* [Tasks to carry out]:
a) List all the header files that the program in the fork trivia post below includes.
b) Say whether each of these statements agrees with the fork trivia post below, answering yes or no and quoting the deciding words: (i) the variable x starts at 0; (ii) the writer was puzzled by the output for some time; (iii) the writer points to Rob for an explanation of the first case.

* [Selected extract]:
::::::::

Thursday, January 12, 2012

Programming Trivia: Fun with Fork


What is the output of the following program?

// fork.cpp

#include <cstdio>
#include <sys/types.h>
#include <sys/wait.h>
#include <unistd.h>


int main() {
int x = 1;
while (x <= 100) {
if (fork() != 0)
break;
printf("%d\n", x);
x = x+1;
}
waitpid(-1, &x, 0);
return 0;
}

Let us say I run the program as

$ ./fork

How about

$ ./fork > file.txt

Think hard before actually running the program ... the output had me stumped for a while until I realized I was wrong!
Feel free to discuss the solution in comments.

Update:
Time for Solution. So I assume that the output for the first case is clear. If not Rob explains it nicely in the comments below. What happens when we redirect the output to a file?

::::::::

* [Extracted material]:
DFT results

Within r2SCAN+rVV10, HfO2–Al2O3 glass (73.4 mol% HfO2, 26.6 mol% Al2O3) (remark: a learned potential made the glass) is found to have a volumetric mass density of 7.51 g/cm³. amorphous Al50Nb35Ti15 oxide was studied in r2SCAN+rVV10 (remark: a learned potential made the glass), where its volumetric mass density equals 3.95 g/cm³. amorphous Hf67Al33 oxide was studied in r2SCAN+rVV10 (remark: a learned potential made the glass), where its volumetric mass density equals 7.79 g/cm³. amorphous Ge48Se52 was studied in r2SCAN+rVV10 (remark: a learned potential made the glass), where its volumetric mass density equals 4.75 g/cm³. Within r2SCAN+rVV10, amorphous Ge43Se57 (remark: a learned potential made the glass) is found to have a mass per unit volume of 4.590 g/cm³, an elastic modulus (E) of 24.679 GPa, an average atomic coordination of 2.837, a mean bond length of 2.448 Å and a ΔE_form of -0.162 eV/atom. Sb54Se46 glass was studied in r2SCAN+rVV10 (remark: a learned potential made the glass), where its volumetric mass density equals 5.58 g/cm³. Within r2SCAN+rVV10, Nb2O5–TiO2–Ta2O5 glass (42.3 mol% Nb2O5, 46.2 mol% TiO2, 11.5 mol% Ta2O5) (remark: a learned potential made the glass) is found to have a mass per unit volume of 4.807 g/cm³, an elastic modulus (E) of 88.525 GPa, an avg. CN of cations of 5.589, a mean bond length of 1.945 Å and a ΔE_form of -2.987 eV/atom. Al2O3–SiO2–B2O3 glass (41.1 mol% Al2O3, 45 mol% SiO2, 14 mol% B2O3) was studied in r2SCAN+rVV10 (remark: a learned potential made the glass), where its volumetric mass density equals 2.59 g/cm³.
DFT results

Within GGA-PBEsol, a neutral Nb vacancy (V_Nb) in K₂NbSnO₆ in Fm-3m, No. 225 (40 atoms per supercell) is found to have a density of states within about 0.4 eV of the Fermi level of 0.833 states/eV per atom.
Within HSE, SrYAu₂Zn₂ in C2/m, No. 12 is found to have a density of states within about 0.4 eV of the Fermi level of 0.552 states/eV per atom.
Cu on the Au site (Cu_Au) in CaPdAu in C2/m, No. 12 (1 in every 12 substituted) was studied in HSE12s, where its density of states within about 0.4 eV of the Fermi level equals 0.288 states/eV per atom.
Within HSEsol, Ta₄N₅ in I4/m, No. 87 is found to have a density of states within about 0.4 eV of the Fermi level of 0.150 states/eV per atom.
CaZn₂Al₂ in I4/mmm, No. 139 was studied in r²SCAN, where its density of states within about 0.4 eV of the Fermi level equals 0.330 states/eV per atom.
A neutral Te vacancy (V_Te) in Y₄As₃Te in Pmmm, No. 47 (32 atoms per supercell) was studied in HSE, where its density of states within about 0.4 eV of the Fermi level equals 0.227 states/eV per atom.
Within HSE12, AlB2-type YB₂ in P6/mmm, No. 191 is found to have a density of states within about 0.4 eV of the Fermi level of 0.223 states/eV per atom.
Ag on the Cu site (Ag_Cu) in ZrNiCuAl in F-43m, No. 216 (1 in every 8 substituted) was studied in r²SCAN, where its density of states within about 0.4 eV of the Fermi level equals 0.446 states/eV per atom.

First-principles data

[DFT-r2SCAN] AlPdPt6 in P4/mmm: lattice constant a = 3.914 Å, lattice constant c = 7.802 Å
[DFT-r2SCAN] chalcopyrite GaCuTe2, Sn_Te center, 1 in 16: lattice constant a = 6.016 Å, lattice constant c = 12.09 Å, mean distance from the doped site to its 4 nearest neighbours = 2.616 Å, change in volume per atom = 0.031 %
[DFT-r2SCAN] GaTi2C in R3m, Al_Ga center, 14.3% Al: lattice constant a = 3.058 Å, lattice constant c = 20.27 Å, mean distance from the doped site to its 13 nearest neighbours = 2.977 Å, change in volume per atom = 0.251 %
[DFT-PBEsol] SnGa6 in P4/nbm: lattice constant a = 5.766 Å, lattice constant c = 8.150 Å, density = 6.584 g/cm³, mean distance to the nearest neighbour = 2.701 Å, shortest distance between two atoms = 2.546 Å
[DFT-HSE06] In4ClI3 in Cmmm: lattice constant a = 9.733 Å, lattice constant b = 13.80 Å, lattice constant c = 4.893 Å
[DFT-PBEsol] Cr2W, (001)-oriented film, about 13 Å thick: lattice constant a = 2.946 Å, mean distance to the nearest neighbour = 2.513 Å, height between the outermost atoms = 11.67 Å
[r2SCAN+rVV10] WMo2Te6 in P-6m2: lattice constant a = 3.545 Å, lattice constant c = 22.07 Å
[DFT-r2SCAN] AlGa4P2Sb3 in Cm: lattice constant a = 7.203 Å, lattice constant b = 4.161 Å, lattice constant c = 17.14 Å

::::::::

* [Written responses]:
a) The program includes cstdio, sys/types.h, sys/wait.h and unistd.h.

b)
(i) No. The program declares "int x = 1;".
(ii) Yes. The writer says "the output had me stumped for a while".
(iii) Yes. Of "the output for the first case", the writer says "Rob explains it nicely in the comments below".